#### What you are asked to do:
According to the Odecast guide, which backend gives exact symbolic solutions for analysis?

#### Given passage:
################
Traditional Approach Odecast Approach
🔴 Manual reduction to first-order ✅ Automatic order inference
🔴 Error-prone variable ordering ✅ Named variables with clear semantics
🔴 Complex system setup ✅ Write equations as they appear in papers
🔴 Lost connection to original math ✅ Maintains mathematical clarity
🔴 Vector systems are nightmares u.d(2) + u = 0 for vector ODEs

🚀 Quick Start

pip install odecast

30-Second Example: Damped harmonic oscillator

from odecast import var, Eq, solve

# Write the equation exactly as it appears in your textbook
y = var("y")
equation = Eq(y.d(2) + 0.3*y.d() + y, 0)

# Solve it (automatically converts to first-order system)
solution = solve(
    equation, 
    ivp={y: 1.0, y.d(): 0.0},  # y(0)=1, y'(0)=0
    tspan=(0, 10)
)

# Get results
import matplotlib.pyplot as plt
plt.plot(solution.t, solution[y])
plt.show()  # Beautiful decay curve! 📈

Power Features

Intuitive Syntax

# Traditional nightmare:
def system(t, z): return [z[1], -0.3*z[1] - z[0]]

# Odecast elegance:
Eq(y.d(2) + 0.3*y.d() + y, 0)

Vector Systems Made Easy

# 2D harmonic oscillator in one line:
u = var("u", shape=2)
Eq(u.d(2) + u, 0)  # Automatically expands to u₀'' + u₀ = 0, u₁'' + u₁ = 0

Multiple Backends

  • SciPy: Lightning-fast numerics for engineering
  • SymPy: Exact symbolic solutions for analysis
  • Auto: Tries numeric first, falls back to symbolic

Bulletproof Validation

# Clear error messages when you mess up:
y = var("y")
################
#### Information supplied:
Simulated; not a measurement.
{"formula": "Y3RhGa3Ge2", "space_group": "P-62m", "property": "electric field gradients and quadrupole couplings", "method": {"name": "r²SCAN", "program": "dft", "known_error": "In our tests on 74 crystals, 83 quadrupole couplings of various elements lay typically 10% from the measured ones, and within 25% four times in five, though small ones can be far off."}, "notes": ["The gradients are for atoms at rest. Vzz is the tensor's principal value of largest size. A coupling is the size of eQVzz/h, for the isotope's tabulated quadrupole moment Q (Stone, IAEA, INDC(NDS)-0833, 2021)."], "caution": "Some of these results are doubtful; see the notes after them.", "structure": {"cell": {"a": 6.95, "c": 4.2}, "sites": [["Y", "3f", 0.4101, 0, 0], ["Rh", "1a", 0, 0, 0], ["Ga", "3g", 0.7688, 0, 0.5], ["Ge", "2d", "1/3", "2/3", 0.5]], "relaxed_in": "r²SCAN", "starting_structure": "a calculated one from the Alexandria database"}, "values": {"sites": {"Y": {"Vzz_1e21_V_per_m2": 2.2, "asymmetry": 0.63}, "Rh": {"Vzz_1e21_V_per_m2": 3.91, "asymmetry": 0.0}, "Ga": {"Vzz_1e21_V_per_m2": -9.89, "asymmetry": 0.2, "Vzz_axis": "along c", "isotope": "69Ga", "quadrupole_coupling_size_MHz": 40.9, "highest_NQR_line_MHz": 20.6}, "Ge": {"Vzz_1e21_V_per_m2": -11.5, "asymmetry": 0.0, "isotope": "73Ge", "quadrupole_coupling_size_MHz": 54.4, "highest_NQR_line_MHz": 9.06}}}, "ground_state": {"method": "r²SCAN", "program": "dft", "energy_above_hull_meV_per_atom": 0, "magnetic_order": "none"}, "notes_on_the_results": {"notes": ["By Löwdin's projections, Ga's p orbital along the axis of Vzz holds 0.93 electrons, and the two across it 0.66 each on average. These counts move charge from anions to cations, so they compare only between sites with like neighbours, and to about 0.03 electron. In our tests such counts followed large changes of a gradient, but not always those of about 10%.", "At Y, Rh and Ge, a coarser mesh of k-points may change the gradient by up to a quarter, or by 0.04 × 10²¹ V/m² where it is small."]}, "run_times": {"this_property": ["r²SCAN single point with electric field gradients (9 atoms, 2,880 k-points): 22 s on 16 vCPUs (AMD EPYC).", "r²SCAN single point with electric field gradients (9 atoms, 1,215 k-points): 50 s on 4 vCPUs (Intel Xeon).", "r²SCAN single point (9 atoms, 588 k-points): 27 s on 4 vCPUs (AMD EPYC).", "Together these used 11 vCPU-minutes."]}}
################
#### Solved exercise:
SymPy